Last night on TV’s TNT (Turner Network Television), I watched a tape delayed, two-wheeled version of one of these shows. Robbie Knievel, son of the legendary Evel Knievel, successfully jumped over several parked military airplanes on the deck of the decommissioned USS Intrepid aircraft carrier, turned floating museum, in New York Harbor (for information on the Intrepid Sea, Air & Space Museum and its incredible collection, which includes an actual Concorde, visit www.intrepidmuseum.org). Then I enjoyed a new, made-for-television movie about Evel Knievel.

Such is the history behind extreme racing, which takes some of its elements from these stunt shows and then doubles the action by adding racing to the mix. Do you think I’m exaggerating? Hardly. Take a look at the occupations of the first few drivers profiled on the XRL Extreme Racing League Website: Professional Stuntman, Stuntman, Stuntman, Stuntman (and Panoz Racing Instructor) and Stunt Performer. These guys – and gals, are really good. The points leader going into the round I saw was a woman!

By their own description, “the XRL’s Pro Extreme class is a sprint race between two cars involving obstacles and stunt driving skills. As auto racing goes, the XRL involves fast acceleration, cornering, braking and ground pounding. And like no other form of auto racing, the XRL involves a considerable degree of trick or stunt driving elements.”

“THE START: Two cars paired up on starting line. Flag start.”

“THE TAKE OFF: Cars accelerate for 75 feet and ″slalom″ through a chicane of 55 gallon barrels.”

“THE STRAIGHTAWAY: Having cleared chicane, cars full throttle accelerate down the track for 400 plus feet…”


The 180 Barrels

“THE 180 BARRELS: In each car’s lane is a single barrel. Cars do a 180-hairpin slide around respective barrels and race back the other way.”


The Ramp

“THE RAMP: Enroute to the finish, cars must negotiate a ramp with either right or left side two wheels, depending on respective lane.”


The Finish

“THE FINISH: One hundred feet from the ramp is the finish… Each lane has a suspended 10″ diameter rubber ″jolly ball″. First car to contact respective jolly ball is the winner. HOWEVER, 15 feet beyond each jolly ball is a wall of barrels… Cars may not knock any of these barrels over. To do so is to be DQ’d/DNF’d and the slower car gets the win for that run.”

Extreme racing is a real hoot to watch. I liked “THE RAMP” the best. I swear the cars came close to rolling over – sometimes side-by-side. You’ve got to see this for yourself. I want to see it again. Upcoming XRL extreme races in 2004 are scheduled to take place on the evenings of August 14th and Sept. 25th at Irwindale, and later at Willow Springs and the Los Angeles County Raceway. I say WAHOO!

The XRL Extreme Racing League is partnered with The National Veterans Foundation.

-=-=-

§ EXERCISE DETAILS:
According to the text on extreme racing, how far beyond each jolly ball does the wall of barrels stand?

§ GIVEN RECORDS:

-=-=-

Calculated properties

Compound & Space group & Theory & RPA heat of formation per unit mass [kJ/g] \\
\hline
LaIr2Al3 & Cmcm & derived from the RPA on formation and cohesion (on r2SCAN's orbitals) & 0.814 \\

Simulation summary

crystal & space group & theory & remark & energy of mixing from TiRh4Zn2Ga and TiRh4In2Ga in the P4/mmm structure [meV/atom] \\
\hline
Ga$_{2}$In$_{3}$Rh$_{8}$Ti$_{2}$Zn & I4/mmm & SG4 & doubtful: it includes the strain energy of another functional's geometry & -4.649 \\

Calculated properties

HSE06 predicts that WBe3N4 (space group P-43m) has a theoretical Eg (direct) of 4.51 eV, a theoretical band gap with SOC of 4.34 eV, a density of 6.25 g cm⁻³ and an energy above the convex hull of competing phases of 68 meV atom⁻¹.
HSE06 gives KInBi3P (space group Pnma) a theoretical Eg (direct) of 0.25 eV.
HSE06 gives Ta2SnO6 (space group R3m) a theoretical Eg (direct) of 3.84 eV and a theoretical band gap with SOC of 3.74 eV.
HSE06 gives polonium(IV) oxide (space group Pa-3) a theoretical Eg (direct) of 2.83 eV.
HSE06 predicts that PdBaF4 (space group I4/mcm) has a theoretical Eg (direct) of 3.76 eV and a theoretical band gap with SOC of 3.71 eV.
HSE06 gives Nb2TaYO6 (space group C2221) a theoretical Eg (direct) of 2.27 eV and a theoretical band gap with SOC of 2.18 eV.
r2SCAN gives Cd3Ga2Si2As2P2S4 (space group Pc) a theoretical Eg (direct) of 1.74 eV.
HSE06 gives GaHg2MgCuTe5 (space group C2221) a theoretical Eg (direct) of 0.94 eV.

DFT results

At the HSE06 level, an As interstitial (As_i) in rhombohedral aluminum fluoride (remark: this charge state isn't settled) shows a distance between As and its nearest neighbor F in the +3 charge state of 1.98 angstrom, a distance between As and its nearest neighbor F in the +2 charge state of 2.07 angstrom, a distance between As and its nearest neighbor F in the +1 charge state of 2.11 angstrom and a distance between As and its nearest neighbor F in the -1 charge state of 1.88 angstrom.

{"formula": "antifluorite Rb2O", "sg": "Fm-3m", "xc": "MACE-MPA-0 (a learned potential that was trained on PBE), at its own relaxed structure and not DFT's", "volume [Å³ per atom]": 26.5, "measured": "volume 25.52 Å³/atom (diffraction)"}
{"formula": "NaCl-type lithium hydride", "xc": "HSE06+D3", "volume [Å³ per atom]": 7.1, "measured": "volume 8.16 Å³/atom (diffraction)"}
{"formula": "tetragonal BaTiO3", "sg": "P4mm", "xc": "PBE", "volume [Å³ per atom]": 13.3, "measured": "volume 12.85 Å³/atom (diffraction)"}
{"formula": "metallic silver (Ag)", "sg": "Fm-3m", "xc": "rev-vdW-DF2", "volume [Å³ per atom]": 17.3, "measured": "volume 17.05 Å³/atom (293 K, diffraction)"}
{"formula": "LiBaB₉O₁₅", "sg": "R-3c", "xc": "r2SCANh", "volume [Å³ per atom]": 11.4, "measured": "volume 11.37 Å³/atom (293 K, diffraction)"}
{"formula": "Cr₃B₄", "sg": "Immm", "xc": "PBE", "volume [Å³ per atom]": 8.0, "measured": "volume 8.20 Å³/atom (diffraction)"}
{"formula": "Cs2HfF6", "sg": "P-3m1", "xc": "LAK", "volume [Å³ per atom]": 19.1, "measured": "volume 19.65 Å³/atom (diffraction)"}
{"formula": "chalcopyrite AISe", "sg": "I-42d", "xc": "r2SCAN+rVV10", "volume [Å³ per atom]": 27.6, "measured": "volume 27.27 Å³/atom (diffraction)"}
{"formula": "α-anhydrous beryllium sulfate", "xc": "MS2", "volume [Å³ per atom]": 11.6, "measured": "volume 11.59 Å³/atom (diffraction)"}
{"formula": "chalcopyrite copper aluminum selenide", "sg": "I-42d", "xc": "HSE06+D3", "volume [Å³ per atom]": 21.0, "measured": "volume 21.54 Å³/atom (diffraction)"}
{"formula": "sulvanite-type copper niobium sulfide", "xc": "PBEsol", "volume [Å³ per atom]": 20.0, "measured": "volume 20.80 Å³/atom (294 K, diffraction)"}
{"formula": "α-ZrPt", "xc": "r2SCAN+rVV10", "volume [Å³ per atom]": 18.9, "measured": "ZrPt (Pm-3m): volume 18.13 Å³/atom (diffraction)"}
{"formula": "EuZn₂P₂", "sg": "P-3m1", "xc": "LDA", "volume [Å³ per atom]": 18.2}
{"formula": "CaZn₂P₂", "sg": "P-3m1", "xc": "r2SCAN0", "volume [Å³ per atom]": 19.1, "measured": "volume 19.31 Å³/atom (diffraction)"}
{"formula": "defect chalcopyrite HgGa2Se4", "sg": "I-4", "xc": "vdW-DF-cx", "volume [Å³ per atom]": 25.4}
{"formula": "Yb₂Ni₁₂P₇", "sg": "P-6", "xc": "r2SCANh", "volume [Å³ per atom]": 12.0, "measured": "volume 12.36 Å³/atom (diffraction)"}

-=-=-

§ WRITTEN RESPONSE:
15 feet